Ultra 93 vendor / FRI 8-1-14 / Winner of inaugural Vaclav Havel Prize for Creative Dissent / First talking pet in American comics / Boorish member of Round Table / First substitute on basketball bench / Indian novelist Raja / It means sulfur island in Japanese / Deity with more than 16000 wives / Catchphrase for paranoid
Friday, August 1, 2014
Constructor: Ashton Anderson and James Mulhern
Relative difficulty: Medium
Word of the Day: AI WEIWEI (16A: Winner of the inaugural Václav Havel Prize for Creative Dissent (2012)) —
Ai Weiwei […] born on 28 August 1957 in Beijing, China, is a Chinese contemporary artist, active in sculpture, installation, architecture, curating, photography, film, and social, political and cultural criticism. Ai collaborated with Swiss architects Herzog & de Meuron as the artistic consultant on the Beijing National Stadium for the 2008 Olympics. As a political activist, he has been highly and openly critical of the Chinese Government's stance on democracy and human rights. He has investigated government corruption and cover-ups, in particular the Sichuan schools corruption scandal following the collapse of so-called "tofu-dreg schools" in the 2008 Sichuan earthquake. In 2011, following his arrest at Beijing Capital International Airport on 3 April, he was held for 81 days without any official charges being filed; officials alluded to their allegations of "economic crimes". (wikipedia)
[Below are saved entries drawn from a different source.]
{"compound": "In4NAs3", "space_group": "P3m1", "system": "at 3 GPa", "method": "r²SCAN", "lattice parameter a [Å]": 4.064, "cell length c [Å]": 13.43, "calculated density [g/cm^3]": 6.035, "mean NN distance [Å]": 2.431, "shortest center-to-vertex distance in the In coordination polyhedron [Å]": 2.150, "maximum first-shell bond length around indium [Å]": 2.611}
{"compound": "Cu2Ga2STe3", "space_group": "C2", "method": "PBEsol", "average volume per atom [Å³ per atom]": 24.4}
{"compound": "GeNb3C3Sn", "space_group": "Pmm2", "system": "+1.5% biaxial strain in the (001) plane, other dimensions held", "method": "r²SCAN+rVV10", "lowest Γ-point phonon frequency excluding acoustic modes (imaginary reported as negative) [cm^-1]": 45.76}
{"compound": "Li2ZnSnSTe3", "space_group": "Cm", "method": "PBEsol", "average volume per atom [Å³ per atom]": 27.5}
{"compound": "Nb4B2SnTe", "space_group": "P-6m2", "system": "+2.4% uniaxial strain along [11-20]", "method": "MACE-MPA-0 (machine-learned potential)", "remark": "without LO-TO splitting", "highest Γ-point phonon frequency [cm^-1]": 471}
{"compound": "Ca4PbTe5", "space_group": "I4/mmm", "method": "HSE06", "heat of formation [eV/atom]": -1.57}
{"compound": "CdPb4SSe4", "space_group": "I-4m2", "method": "r²SCAN", "heat of formation [eV/atom]": -0.49}
{"compound": "zinc tin phosphide", "space_group": "R3m", "method": "PET-MAD-S 1.6 (machine-learned potential)", "remark": "without LO-TO splitting", "highest Γ-point phonon frequency [cm^-1]": 337}
{"compound": "SiGe", "space_group": "P-3m1", "method": "LAK", "energy difference ΔE with respect to the zincblende phase [meV/atom]": 6.45}
{"compound": "trinickel boride", "space_group": "R-3c", "system": "on the lattice of Ni3C", "method": "HSE06", "calculated band gap [eV]": 0.00, "experiment": "unstrained Ni3B (Pnma): band gap = 0 eV (a metal, no gap)"}
{"compound": "HfPt2Ge3", "space_group": "Pm", "method": "PET-OMat-S (machine-learned potential)", "remark": "doubtful: it relaxed to a cell whose proportions differ from the given one's by over 8%", "bulk modulus K [GPa]": 101}
{"compound": "SrRh2B2N", "space_group": "I4/mmm", "system": "at 2.5 GPa", "method": "r²SCAN", "lowest Γ-point phonon frequency excluding acoustic modes (imaginary reported as negative) [cm^-1]": 129.9}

[PET-MAD-S 1.6 (machine-learned potential)] LaYO3 in P21/m, No. 11: energy relative to the Pnma structure = 82.40 meV/atom
[DFT (r2SCAN)] Cr3N in P6322, -3% biaxial strain in the (0001) plane: strain normal to the (0001) plane = 2.910 %
[mBJ] SrBiBS4 in C2/m, No. 12: theoretical band gap = 2.4 eV
[DFT (PBEsol)] ordered Al2Se2.5S0.5 in P1, No. 1: longitudinal speed of sound in a polycrystal = 4.072 km/s, transverse speed of sound in a polycrystal = 2.422 km/s, elastic Debye temperature = 277.2 K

First-principles data

Cs2K2OAt2 [I4/mmm, no. 139], on the lattice of Cs2Rb2OAt2 by r2SCAN => softest optical mode frequency at q = 0 (negative if unstable) 27.03 cm⁻¹, ⟨ε_∞⟩ 2.971, static refractive index n(0) averaged over directions 1.724
La2O2Te [I4/mmm, no. 139] by PBEsol => volume per atom 21.6 Å³ per atom; vs observed: volume 22.26 Å³/atom (diffraction)
AgHg2GaO4 [I-42m, no. 121] by PBEsol => softest optical mode frequency at q = 0 (negative if unstable) -41.17 cm⁻¹
Ti3TaIn2 [P4/mmm, no. 123] by HSE06 => formation enthalpy -0.17 eV/atom
LiMgPtBi [F-43m] by PET-MAD-S 1.6 (machine-learned potential) => formation enthalpy -0.51 eV/atom
Y2CoRu3P4 [C222, no. 21] by PET-OMat-S (machine-learned potential) => volume per atom 15.2 Å³ per atom
Cd3PBrI2 [Pm, no. 6] by PBEsol => formation enthalpy -0.56 eV/atom
Sc4Ga3N7 [R3m, no. 160] by HISS => calculated lowest direct band-gap energy E_dir 2.883 eV
Cd2ZnSeTe2 [Cmc21] by HSE06 => calculated electronic band gap 1.67 eV
CaAu2AgZn2 [P-3m1, no. 164], -1% biaxial strain in the (0001) plane by r2SCAN (remark: without LO-TO splitting) => ω_max(Γ) 187 cm⁻¹
Ti3TaZn2 [P-3m1, no. 164] by HSE06 => calculated electronic band gap 0.00 eV
TiVMoRu [F-43m, no. 216] by M06-SX => electronic DOS in a window of about ±0.2 eV centered on the Fermi energy 0.572 states/eV per atom, mean Fermi velocity ⟨v_F⟩ 5.924 10⁵ m/s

formula & symmetry & functional & result \\
\hline
BaAuSi & Immm & r2SCAN meta-GGA & surface energy γ of the lowest-energy face in its most stable termination 0.52 J/m² \\
Sc3Si2 & P4/mbm & GGA-PBE & surface energy γ of the lowest-energy face in its most stable termination 1.33 J/m² \\
Rh$_{3}$BaGe$_{2}$ & Imma & r2SCAN meta-GGA & surface energy γ of the lowest-energy face in its most stable termination 1.00 J/m² \\
La4C2Cl5 & Immm & r2SCAN+rVV10 & surface energy γ of the lowest-energy face in its most stable termination 0.36 J/m²; Φ (lowest-energy face, lowest-energy termination) 2.06 eV \\
Rh$_{4}$RaGe$_{3}$ & P4/mmm & r2SCAN meta-GGA & surface energy γ of the lowest-energy face in its most stable termination 0.72 J/m²; Φ (lowest-energy face, lowest-energy termination) 2.37 eV \\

Simulation summary

When C16H4Cl4N4 (P-1) (at 2 GPa) is calculated with r2SCAN+D3(BJ), the calculated energy band gap is 1.64 eV.
When Au3Mg (Cmcm) is measured, the volume is 16.92 Å³/atom (diffraction). When Au3Mg (I4/mmm) is calculated with DFT (PBEsol), the cell volume per atom is 16.9 Å³/atom.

Calculated properties

1. VPt₅Ni₆ (Immm), (001) surface, 16.9 Å thin film: r2SCAN meta-GGA work function φ 5.17 eV
2. La₂Rh₂In₃ (C2/m), (100) surface, 14.1 Å thin film: r2SCAN meta-GGA work function φ 3.29 eV
3. Co2Pt5Ni3 (C2/m), (100) surface, 12.2 Å film: r2SCAN meta-GGA work function φ 4.70 eV
4. NbV₂Ga₂, (001) slab, t_film ≈ 10 Å, surface ∥ parent {110}_tet, Ta replacing the outermost V: HSE06 hybrid DFT (remark: doubtful: the cells may be in different spin or electronic states, so their differences needn't come from the stated change) work function φ 3.59 eV
5. MgPd₂Ag₆ (C2/m), (001) surface, 12.0 Å thin film: r2SCAN meta-GGA (remark: doubtful) work function φ 4.43 eV
6. HfZrRuCo (F-43m), (110) surface, 9.0 Å film: DFT (PBEsol) work function φ 4.18 eV
7. Ba₂Rh (P-3m1), (11-20) surface, 8.8 Å thin film: DFT (PBEsol) work function φ 2.38 eV
8. WV3Se8 (Cm), sheet, 1 layer: r2SCAN+D3(BJ) work function φ 5.69 eV
9. Hf₃Zr₃AuSb₂ (P-62m), (10-10) surface, 20.0 Å thin film: r2SCAN+SOC work function φ 4.01 eV
10. VMo (Pmmn), (010) surface, 13.0 Å thin film: DFT-LDA work function φ 5.15 eV
11. Co₃Ag₂Cu₂ (R3m), (11-20) surface, 5.2 Å thin film: DFT (PBEsol) work function φ 4.42 eV
12. LaNi₄In₆ (I-42m), (001) surface, 14.2 Å thin film: HSE06 hybrid DFT work function φ 4.26 eV
13. Ca₂BiAs (P4/mmm), (110) surface, 7.5 Å thin film: HSE06 hybrid DFT work function φ 3.93 eV
14. YZrSe₃ (P2₁/m), (010) surface, 5.7 Å thin film: v2-sregTM work function φ 4.34 eV
15. MnAuAg (I4mm), (110) surface, 7.1 Å thin film: DFT (PBEsol) work function φ 4.61 eV
16. Hf2TiCrN4 (I-4m2), (100) surface, 8.8 Å film: r2SCAN+rVV10 work function φ 2.63 eV
17. TaRuSi (Pnma), (010) surface, 3.8 Å thin film: r2SCAN+SOC work function φ 4.69 eV
18. AgCu4 (P4/nmm), (100) surface, 10.8 Å film: r2SCAN meta-GGA (remark: doubtful: this method may have relaxed the cell to another structure than the given one) work function φ 4.29 eV
19. Ta2Mo (I4/mmm), (110) surface, 11.3 Å film: rMS-RPBEl work function φ 4.55 eV
20. Cu₂NiAsS₄ (I-42m), (100) surface, 13.0 Å thin film: HSE06 hybrid DFT work function φ 5.39 eV
21. Mg₂YAg, (110) slab, thickness ≈ 7 Å, Hg substituted for the outermost Mg: optPBE-vdW work function φ 3.79 eV
22. Ni₅GeAs₂, (001) slab, thickness: approx. 11 Å, indexing: ordered cell, substitution: Sb for outermost As: r2SCAN meta-GGA work function φ 4.68 eV
23. LaCoNiAs₂ (I-4m2), (100) surface, 4.1 Å thin film: r2SCAN meta-GGA work function φ 4.55 eV
24. ordered PtS₀.₇₅Se₁.₂₅, selenium-site nitrogen (N_Se) (site 4 of 5) in a sheet, 10% N-doped: DFT (PBEsol) (remark: doubtful) work function φ 5.10 eV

DFT results

We ran HSEsol on a (110)-oriented surface of cubic Y2RuNi (space group Fm-3m, No. 225) (film thickness 9.5 Å) and found that its work function Φ is 3.45 eV.
When a (100)-oriented surface of orthorhombic ScAu3 (space group Pmmn, No. 59) (film thickness 9.6 Å) is calculated with WC, the work function Φ is 4.27 eV.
BaZnGa in Imm2 was studied in DFT (r2SCAN), where its 11 component of the elastic stiffness tensor in Voigt notation equals 71.0 GPa, its 12 component of the elastic stiffness tensor in Voigt notation equals 19.4 GPa, its 13 component of the elastic stiffness tensor in Voigt notation equals 26.3 GPa, its 22 component of the elastic stiffness tensor in Voigt notation equals 57.0 GPa, its 23 component of the elastic stiffness tensor in Voigt notation equals 21.8 GPa and its 33 component of the elastic stiffness tensor in Voigt notation equals 31.7 GPa.
Sc2Ni4Pd2B in P4/mmm was studied in DFT (r2SCAN), where its bulk modulus equals 170 GPa.
Within DFT (r2SCAN), alpha-Cu₇PSe₆ is found to have an average Bader charge of Cu of 0.37 e, an average Bader charge of P of 0.50 e and an average Bader charge of Se of -0.51 e.
P₂Te₄O₁₃ in P2₁/c was studied in hybrid DFT (HSE06), where its theoretical lowest direct bandgap equals 4.51 eV, its theoretical E_gap with SO coupling equals 4.43 eV and its theoretical min. direct gap (incl. SOC) equals 4.43 eV.
TaMoB₂ in Amm2 was studied in DFT (r2SCAN), where its average Bader charge of Ta equals 1.33 e, its average Bader charge of Mo equals 0.56 e and its average Bader charge of B equals -0.95 e.
Within DFT (r2SCAN), PdPt₃Sb₈ in R3̄ is found to have a real permittivity ε′ at 633 nm of 18 and an imaginary part of the dielectric function at 633 nm of 35.
Within hybrid DFT (HSE06), YWN3 in Pm is found to have a theoretical bandgap of 1.92 eV.
CeHTe in P6₃/mmc was studied in DFT (r2SCAN), where its nearest-neighbour bond length d(Ce–H) equals 2.42 angstrom and its nearest-neighbour bond length d(Ce–Te) equals 3.27 angstrom.
Within hybrid DFT (HSE06), K₃Nd₂SbTe₆ in C2/m (remark: 4f levels left out) is found to have a theoretical lowest direct bandgap of 2.47 eV, a theoretical E_gap with SO coupling of 2.21 eV and a theoretical min. direct gap (incl. SOC) of 2.29 eV.
Nb₂V₃Ir in P6₃/mmc was studied in DFT (r2SCAN), where its average Bader charge of Nb equals 0.79 e, its average Bader charge of V equals 0.28 e and its average Bader charge of Ir equals -2.44 e.
CuSnF6 in P-1 was studied in DFT (r2SCAN), where its energy separation to the next valence band of the same spin equals 0.80 eV.
CsBe2InF8 in C2/m was studied in hybrid DFT (HSE06), where its theoretical lowest direct bandgap equals 7.59 eV and its theoretical E_gap with SO coupling equals 7.53 eV.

SIR KAY—and a phrase I use all the time—DONE AND DONE ("and I mean Done!"—Homer Simpson), and there's hardly a clunker in sight. Whatever little annoyances there are—prefixes or directions or Latin plant names—are a. small and b. holding up tremendous stuff. Use your dull short stuff wisely! I am quite stunned by the three long, adjacent colloquialisms in the NW, mirrored by two others in the SE (as well as AM RADIO, with its superb clue, 37D: Rush home?). There are even clever little touches, like the placement of JAG and TIGE over TAMER (I know lions are usually the big cats being tamed, but I liked the big cat imagery just the same), or the strong noirish feel achieved by juxtaposing TRUST NO ONE and TAKE THE FALL. Then there's the fact that "TRUST NO ONE" is actually a catchphrase from "The X-Files" (see 47A). Nice. I do have one objection to this puzzle, though. I'm not crazy about AI WEIWEI. He's not so well-known yet, and his name is crazily spelled and not inferable. . . Wait, no. That's not my opinion. That's a direct quote from Will Shortz to me and Caleb Madison re: a Sunday puzzle we published a couple years back. My mistake! (See here; mentioned on Buzzfeed here) (Congrats to WS on smartly, if belatedly, coming around on that one)
Had an easier time in the east than I did in the west with this one; or at least I finished the east first. That NW didn't fall for me til late. Didn't know about CUL, despite 7 years of French (2D: French bottom). It sounds profane. "Un film de cul" is a porn film, so … yeah. It's a rough equivalent of "ass," I think, in that "ass" (as well as "tail") can mean "sex" in colloquial American English (he said, sexily over-explaining things). Wanted only ACERBIC (no fit) at 1A: Very harsh (ACIDIC), and therefore didn't get far up there at first. The fact that all those long Downs up there are multi-word colloquialisms made them pretty tough to parse.
I wrote in GENT at 20A: "I say" sayer (BRIT), only to have GENT come right back around with a bright "cheerio" at 27D: Hat-tipping sort. Could not fathom what the hell 47A: "The X-Files" program, for short even meant … until I could (SETI—Search for Extraterrestrial Intelligence). SIXTH MAN! THE CLOUD! NEW-AGEY! (which I hear way more often than the way, way commoner (in crosswords) NEW-AGER). Supercool work all around.